Frank D. McConnell: A Brief Biography
Frank D. McConnell, born in 1942, first distinguished
himself in the 1960s as a graduate student in English at Yale University, where he studied under noted scholar and writer Harold Bloom and received his Ph.D.
in 1968. After teaching at Cornell University, he was hired as professor of
English at Northwestern University in 1971 and quickly made a name for himself
with an outpouring of books and articles on an amazing variety of topics,
including William Wordsworth, H. G. Wells, film, and contemporary American
novelists. In 1977, for the first of four times, he served on the committee
that awarded the Pulitzer Prize in fiction. In 1982, he became an English
professor at the University of California, Santa Barbara, and largely shifted
to more lucrative and creative endeavors, including a regular column on the
media for Commonweal magazine, book reviews for several major
newspapers, and four detective novels. He also began presenting a series of
brilliant and wildly amusing papers about science fiction at the annual J.

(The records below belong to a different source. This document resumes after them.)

According to DFT-HSE06, KLa₂Ga₃Ge₅As₄O₂ in P2/m has a volume of 22.8 Å³ per atom.
According to DFT-r2SCAN, ScMg₉N₂ in R3m has a volume of 18.8 Å³ per atom.
At the DFT-r2SCAN level, Tm₇S₉ in R3̄ shows a volume of 22.4 Å³ per atom.
According to DFT-HSE06, La₄Sn₃ in I4̄3d has a volume of 33.9 Å³ per atom.
At the DFT-PBEsol level, tetragonal CrB in I41/amd shows a volume of 8.1 Å³ per atom. Measurements on CrB (Cmcm) find a volume of 8.50 Å³/atom (diffraction).
According to DFT-HSE06, MgIn3GeP5 in C2221 has a volume of 24.2 Å³ per atom.
According to r²SCANh, Ti₇Ta₄O₂₄ in Pmmm has a volume of 11.0 Å³ per atom.
According to r²SCAN+D4, Te₂SO₇ in Pmn2₁ has a volume of 14.4 Å³ per atom. Experimentally, it has a volume of 14.33 Å³/atom (diffraction).
According to DFT-r2SCAN, LiSr₄CeCd₄As₇ in R3m has a volume of 26.2 Å³ per atom.
At the DFT-r2SCAN level, CuNiSe₂ in P3̄m1 shows a volume of 16.4 Å³ per atom.
At the r²SCANh level, NbVO₄ in P2₁2₁2 shows a volume of 10.9 Å³ per atom.
According to r²SCAN+rVV10, TeSe₂ in P1̄ has a volume of 28.4 Å³ per atom.
At the DFT-r2SCAN level, TlAsS₂ in P1̄ shows a volume of 27.6 Å³ per atom. In experiments on TlAsS2 (P21/c), the volume is 25.86 Å³/atom (diffraction).
According to DFT-r2SCAN, Si₁₃As₉ in P2/m has a volume of 26.0 Å³ per atom.
At the DFT-r2SCAN level, Hf4ZrAl3C7 in P63/mmc shows a volume of 12.1 Å³ per atom.
At the DFT-HSE06 level, monoclinic barium carbonate in P2₁/m shows a volume of 15.9 Å³ per atom. As measured, BaCO3 (Pnma) has a volume of 15.19 Å³/atom (diffraction).
At the DFT-r2SCAN level, silicon carbide in P4₂/mnm shows a volume of 10.7 Å³ per atom. Measurements on SiC (R3m) find a volume of 10.34 Å³/atom (diffraction).
According to r²SCAN+D4, mercuric oxide in P6₃/mmc has a volume of 16.8 Å³ per atom. In experiments on HgO (Imm2), the volume is 16.13 Å³/atom (diffraction).
At the DFT-r2SCAN level, BSb₃N in P321 shows a volume of 23.8 Å³ per atom.
At the DFT-r2SCAN level, Ni₇Zn in Fm3̄m shows a volume of 10.7 Å³ per atom.
According to DFT-r2SCAN, Sc₄TiN₄ in I4/m has a volume of 12.3 Å³ per atom.
At the DFT-r2SCAN level, TiTcRuZn in F4̄3m shows a volume of 14.1 Å³ per atom.
According to vdW-DF3-opt2, SnMo₂O₈ in C2/m has a volume of 14.0 Å³ per atom.
At the r²SCAN+rVV10 level, ordered Sr₀.₁₂₅Ca₀.₈₇₅SbS₂F in P1 shows a volume of 21.2 Å³ per atom.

Lloyd Eaton Conferences on Science Fiction and Fantasy Literature, which soon
will be gathered together for the first time and published under the title The
Science of Fiction and the Fiction of Science: Storytelling, Science Fiction,
and the Gnostic Imagination along with a Foreword by longtime friend Neil
Gaiman and tributes from eleven other friends and colleagues, including Harold
Bloom and Gregory Benford. A man beloved for his wit and wisdom wherever he
went, Frank McConnell died suddenly on January 17, 1999, ironically on the date
that he was scheduled to present the Keynote Address at the 1999 Eaton
Conference; the paper he had completed for the occasion, "The Science of
Fiction and the Fiction of Science: A Storytelling Animal in an Inhospitable
World," will finally be available to a wide audience in the aforementioned
collection. McConnell was survived by his second wife, Celeste McConnell
Barber, two children, and one stepson.